Mechanical behaviors of C/SiC pyramidal lattice core sandwich panel under in-plane compression

C/SiC composite lattice-core sandwich panels combined with thermal insulation and load-bearing capacities are considered as the most promising candidates for thermal protection system (TPS). In this study, C/SiC pyramidal lattice-core sandwich panel with different inclination angles were fabricated using a compression molding and precursor infiltration and pyrolysis (PIP) method. In-plane compressive experiments are conducted to study the failure behavior of these sandwich panels. The analytical failure modes including elastic buckling, face sheet wrinkling, face sheet crushing and interlayer delamination are established to construct the mechanism maps.
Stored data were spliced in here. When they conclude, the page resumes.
Formula & Symmetry & System & Theory & Remark & Static dielectric constant \\
\hline
triclinic ScSeTe & P-1, no. 2 & - & r2SCAN meta-GGA & doubtful & 21.6 \\
triclinic SrC2 & P-1, no. 2 & started as P-1 (form 1) & GGA-PBEsol & - & 9.3 \\
orthorhombic AlGaPAs & Pmm2, no. 25 & +1.5% biaxial strain in the (100) plane & GGA-PBEsol & doubtful & 12.8 \\
trigonal Cu3FrS2 & P-3m1, no. 164 & - & GGA-PBEsol & - & 7.2 \\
tetragonal WBe₁₂ in No. 139 was studied in r²SCAN, where its shortest Be–Be distance equals 2.10 Å and its nearest-neighbour W–Be distance equals 2.52 Å.
trigonal TlAlGeO₄ in No. 159 was studied in r²SCAN, where its nearest-neighbour Al–O distance equals 1.74 Å, its nearest-neighbour Ge–O distance equals 1.74 Å and its nearest-neighbour Tl–O distance equals 2.99 Å.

GeSe2 (I-42d), Te substituting for Se, 1 in 32; HSE06 hybrid DFT; calculated max. energy gap near EF 2.487 eV; calculated electronic gap between occupied and empty levels 2.487 eV; vs observed: undoped GeSe2 (P21/c): band gap = 2.74 eV (at an unstated temperature)
rutile GeO2 (P42/mnm), B_{Ge}, doped with 25% boron; HSE06 hybrid DFT; calculated max. energy gap near EF 2.217 eV; calculated electronic gap between occupied and empty levels 0.000 eV; total magnetic moment per cell 1 Bohr magnetons; largest local spin magnetic moment μ_spin 0.425 Bohr magnetons; vs observed: undoped GeO2 (rutile, P42/mnm): band gap = 4.6 eV
Li2MnTeO6 (C2), neutral Te_{Li} (6-fold site), supercell of 30 atoms; DFT (PBEsol) (remark: doubtful); calculated max. energy gap near EF 0.610 eV
Pb3S2Se (C2/c); EV93; calculated max. energy gap near EF 0.891 eV; calculated electronic gap between occupied and empty levels 0.891 eV
SrPbTeO6 (P312), neutral O interstitial, 27-atom cell; SCAN+rVV10; calculated max. energy gap near EF 1.693 eV; calculated electronic gap between occupied and empty levels 1.693 eV
CaWO4 (C2/c), neutral W_{i}, supercell of 24 atoms; HSE06 hybrid DFT (remark: doubtful); calculated max. energy gap near EF 2.179 eV
Mg3Sn2ZnO6 (Pm); RS-DDH; calculated max. energy gap near EF 3.310 eV; calculated electronic gap between occupied and empty levels 3.310 eV
Cd4SSeTe2 (Pmm2), neutral v_{Te}, supercell of 32 atoms; r2SCAN+D3(BJ); calculated max. energy gap near EF 1.270 eV; calculated electronic gap between occupied and empty levels 1.270 eV
Ta2NbVO10 (Amm2); HSE06 hybrid DFT; calculated max. energy gap near EF 3.478 eV; calculated electronic gap between occupied and empty levels 3.478 eV
ordered Ga0.625Al0.375Sb (Amm2), B_{Al} (site 2 of 2), sublattice concentration 1/6; r2SCAN0; calculated max. energy gap near EF 1.604 eV; calculated electronic gap between occupied and empty levels 1.604 eV
YSc6N7 (Immm), As_{N} (site 4 of 4), sublattice concentration 1/14; HSE06 hybrid DFT; calculated max. energy gap near EF 0.444 eV; calculated electronic gap between occupied and empty levels 0.444 eV
NaScBi2O6 (R3), neutral O_{i}, supercell of 30 atoms; HSE06 hybrid DFT; calculated max. energy gap near EF 2.015 eV; calculated electronic gap between occupied and empty levels 2.015 eV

First-principles data

| compound | symmetry | case | theory | remark | result | experiment |
|---|---|---|---|---|---|---|
| Cu3PS4 | I-42m | - | GW (G0W0@PBEsol) | - | theoretical band gap 1.66 eV | - |
| Cd3 Mg1 S4 | R3m | - | r2SCAN meta-GGA | - | lowest optical phonon at the zone centre (negative if imaginary) 34.44 cm⁻¹ | - |
| Cu1 In2 Li1 Se4 | I$\bar{4}$2m | - | r2SCAN meta-GGA | - | energy of formation -0.80 eV/atom | - |
| Cd2 Na4 S2 Se1 Te1 | Cm | - | PBEsol+D3(BJ) | doubtful: it includes the strain energy of another functional's geometry | energy of formation -0.88 eV/atom | - |
| Cd4 Se2 Sn1 Te3 | Cm | on the lattice of SnGe4Se2Te3 | TASK | - | density of states within about 0.2 eV of the Fermi level 0.119 states/eV per atom | - |
| As1 Au1 C2 Mo4 | P$\bar{6}$m2 | - | HSE06 hybrid DFT | - | theoretical band gap 0.00 eV | - |
| LiInS2 | R-3m | - | CAM-B3LYP | - | theoretical smallest direct gap 5.640 eV | LiInS2 (Pna21): band gap = 3.6 eV |
| hafnium monosulfide (HfS) | P6$_{3}$mc | - | r2SCAN+rVV10 | - | energy of formation -1.22 eV/atom | - |
| Co3 S4 Ta1 | P$\bar{4}$3m | - | DFT (PBEsol) | not the ground state | Poisson's ratio (Hill average) 0.236; longitudinal speed of sound in a polycrystal 3.408 km/s; transverse speed of sound in a polycrystal 2.004 km/s; elastic Debye temperature 252.4 K | - |
| Al2 Mg1 O6 Ti1 | R3 | -2.4% uniaxial strain along [0001] | G0W0+BSE | - | binding energy of the lowest direct exciton 1.195 eV; energy of the lowest bright exciton 5.284 eV; refractive index at 589 nm with excitons 1.951 | - |
| Al1 Cu2 Ga1 O4 | Pnnm | - | r2SCAN meta-GGA | doubtful: two programs disagree under PBEsol | hole mass (harmonic mean over directions) 4.216 m_e | - |
| Fr4 S5 Se1 | Cm | - | LDA+SOC | doubtful: it includes the strain energy of another functional's geometry | energy of formation -0.86 eV/atom | - |
| Ni2 Si2 Zr1 | I4/mmm | - | DFT (PBEsol) | - | energy of formation -0.90 eV/atom | - |
| Ga2AsSb | P-4m2 | - | B1WC | - | theoretical smallest direct gap 0.731 eV | GaAs0.5Sb0.5 (alloy, F-43m): band gap = 0.81 eV |
| In1 Ir1 Sr1 Ti1 | F$\bar{4}$3m | - | r2SCAN meta-GGA | doubtful | hole mass (harmonic mean over directions) 0.591 m_e | - |
| Pb3 S4 Sn1 | R$\bar{3}$m | - | HSEsol+SOC | doubtful: the gap is so narrow that the bands may be crossed or inverted | theoretical smallest direct gap 0.085 eV | - |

rhombohedral ZnGaSbTe [R3m] by r²SCAN+rVV10 (remark: the crystal is unstable) → energy of decomposition releasing solid tellurium 0.99 eV per Te atom
BiSiTe3 [R-3] by r²SCAN+rVV10 → energy of decomposition releasing solid tellurium 0.29 eV per Te atom, relative mass loss Δm/m0 for the first Te removal step 30.9 %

The effect of geometrical parameters on failure modes are symmetrically and analytically studied. Due to the limits of the cost, virtual tests are supplemented by finite element method (FEM). Face sheet crushing is experimentally observed for almost all specimens with different inclination angles, which is in good agreement with analytical predictions. Numerical simulation results show that interlayer delamination occurs at the attachment between face sheet and lattice core after elastic buckling and core shear buckling. This paper gives us some fundamental understanding of the mechanical response and failure mechanism of C/SiC composite lattice-core sandwich panels.